Low-pressure peraluminous migmatites from the Pena Negra Complex (central Spain) stayed partially molten for 5-10 Ma, until the latest Hercynian deformations allowed the segregation of melt as discordant leucosome veins. Due to long residence within its source, the melt had time enough to equilibrate with residual phases other than accessories included within major, refractory minerals. We estimated crystal/melt partition coefficients as the concentration ratios between leucosome samples appearing to be pure melts and mesosome minerals, which were analyzed for trace elements with a laser probe coupled to an ICP mass spectrometer. Our data reveal that when biotite is stable Li, Rb, Cs, TI, Sc, V, Cr, Ni, Nb and Ta become strongly compatible. The role of biotite in fractionating Y, Th, U and the REE is insignificant.

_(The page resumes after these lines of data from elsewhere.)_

DFT results

[r2SCAN+rVV10] (111) surface of TiN with a full oxygen overlayer where the next nitrogen layer would lie and hydrogen on every third oxygen atom, C atom (in C6H16N, which has no bond to the surface; bonded to 2 H, N and C; one of 3 alike) of reacted NEt3 (turned into C6H16N (with H from the slab, with no bond to the surface)), coverage 1.08 per nm² (remark: an idealized termination; other products may be lower): bond length C-H = 1.09 Å, bond length C-N = 1.50 Å, bond length C-C = 1.52 Å, height above the adsorbate-free surface's top heavy atom = 2.9 Å
[PBEsol ΔSCF on r2SCAN+rVV10 geometries] hydroxylated m-HfO2(-111) with terminal and bridging OH coverages of 2.3 and 2.3 nm⁻², surface Hf atom (bonded to 6 O, and to Br of the adsorbate; 1.9 Å below the adsorbate-free surface's top heavy atom) beside the adsorbed product of the step O-HfBr3* + H2O → O-HfBr2(OH)* + HBr (earlier: HfBr4 binds at O-H and loses Br as HBr), coverage 0.76 per nm² (remark: its lab check passed, but had no case like this; the product may have lower forms; less sure for a transition metal in a compound): core-level Hf 4f7/2 binding-energy shift (relative to the substrate's own line) = 0.13 eV
[optB88-vdW//r2SCAN+rVV10] amorphous SiO2 surface bearing 4.1 OH groups per nm², reaction Ru(acac)2(CO)2 → Ru(acac)2(CO)* + CO (Ru(acac)2(CO)2 = bis(acetylacetonato)dicarbonylruthenium) at a full inhibitor layer of (dimethylamino)trimethylsilane (bound by SiMe3(NMe2) + H* → SiC3H9* + C2H7N; 2.8 per nm²), less one molecule per cell,, 1.45 nm² cell (remark: not checked against measurements; an unconfirmed saddle; crowded by its periodic images; one patch of a glass that a learned potential made; the slab has a lower form): activation barrier (from the adsorbed state) = 1.98 eV
[rev-vdW-DF2] TiBr4(g) + 6 SiHCl3(g) → TiSi2(s) + 4 SiCl4(g) + 4 HBr(g) + 2 HCl(g) (remark: this method missed its lab check, putting depositions too far uphill): electronic reaction energy = 4.69 eV, reaction free energy with each gas at 1 bar (200 °C) = 3.12 eV, reaction free energy with each gas at 1 bar (300 °C) = 2.83 eV, reaction free energy with each gas at 1 bar (400 °C) = 2.53 eV
[r2SCAN + T-matrix and Boltzmann transport] C in Fd-3m, Pt on C's site, charge +1, 1 unpaired electron, no free-carrier scattering (remark: this method missed its lab check on dopants that give free carriers; leaves out scattering by the defect's spin or reorientation; rough, as its electronic state depends on the k-points; the force constants are rough): lattice thermal conductivity at 300 K (1e17 defects/cm³) = 2300 W/(m K), lattice thermal conductivity at 300 K (1e18 defects/cm³) = 2070 W/(m K), lattice thermal conductivity at 300 K (1e19 defects/cm³) = 1260 W/(m K), lattice thermal conductivity at 300 K (1e20 defects/cm³) = 352 W/(m K)
[CCSD(T)//ωB97X-D3(BJ)] loss of OH from Ru(OH)4 to give Ru(OH)3 in the gas phase (remark: not checked against measurements): bond dissociation energy at 0 K = 2.93 eV
[ωB97X-D3(BJ)] gaseous Rh(NH2)(OAc)2⁺, doublet, cation of: bis(acetato)(amido)rhodium: Rh-N distance = 1.824 Å, shortest Rh-O distance (center to ligand) = 2.012 Å, longest Rh-O distance (center to ligand) = 2.026 Å, smallest N-Rh-O angle = 91 degrees, largest N-Rh-O angle = 95 degrees, smallest O-Rh-O angle = 64 degrees
[r2SCAN] V_O defect in amorphous In2O3, mean over sites (remark: a learned potential made the glass; not checked against measurements): lowest single-hop barrier (charge +2, the vacancy moves) = 0.60 eV
[transition-state theory on RPBE-D3(0) on r2SCAN+rVV10 geometries] one Xe atom on free-standing graphene with a six-atom hole (one ring) whose 6 rim atoms are replaced by O (remark: not checked against measurements; rough, by a factor of ten or more; no tunnelling): log10 of the rate of crossing the barrier through the sheet in s⁻¹ (per opening, from the gas at 1 bar, 25 °C) = -26.1, log10 of the rate of crossing the barrier through the sheet in s⁻¹ (per opening, from the gas at 1 bar, 400 °C) = -8.4
[ωB97M-V//ωB97X-D3(BJ)] gaseous RuO2I, name: iododioxoruthenium: change in the anion's energy on relaxing from the neutral's geometry = -0.24 eV
[r2SCAN+rVV10] Hf-substituted wurtzite Al0.75Sc0.25N (cation-site fraction 12.5%) with compensating cation vacancies (cation-site fraction 4.17%), stress-free, one quasi-random Al28Sc12Hf6N48 cell (remark: this method missed its lab check): electromechanical coupling kt² = 24.5 %
[LAK + Landauer transport] Zn solute at the (10-13)[1-210] STGB in hcp Ru, substituting for Ru, 2.25 solute atoms per nm² (remark: the same calculation in r2SCAN missed its lab check on pure metals' clean boundaries; may not be converged): specific resistance added to the clean boundary's = 0.141 fΩ m², specific resistance = 0.460 fΩ m², mean electron reflection probability = 44.8 %, Landauer conductance per area = 0.9736 ×10¹⁵ S/m²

Cordierite strongly fractionates Li and Be and also has some effect on the HREE and U. Garnet produces extreme fractionation of Sc, Y and the HREE. The REE partition coefficients for ferromagnesian silicates increase with the atomic number, this effect being progressively more important through biotite, cordierite and garnet. K-feldspar strongly fractionates Ba and Pb, but plays a secondary role to biotite for Rb and Cs. K-feldspar fractionation does not change the LREE/HREE ratio, but plagioclase fractionation produces a significant decrease in the LREE/HREE ratio. Both feldspars greatly fractionate Sr and Eu. Monazite fractionation produces a dramatic depletion in REE, Th and U, as well as a decrease in the LREE/HREE and Th/U ratios. Apatite also fractionates the REE although, in contrast with monazite, it increases the LREE/HREE ratio and does not affect the Th/U ratio. Zircon fractionation, like apatite and garnet, produces a strong depletion in the HREE and a concomitant increase in the LREE/HREE ratio. In contrast with monazite, zircon fractionation causes the Th/U ratio to increase.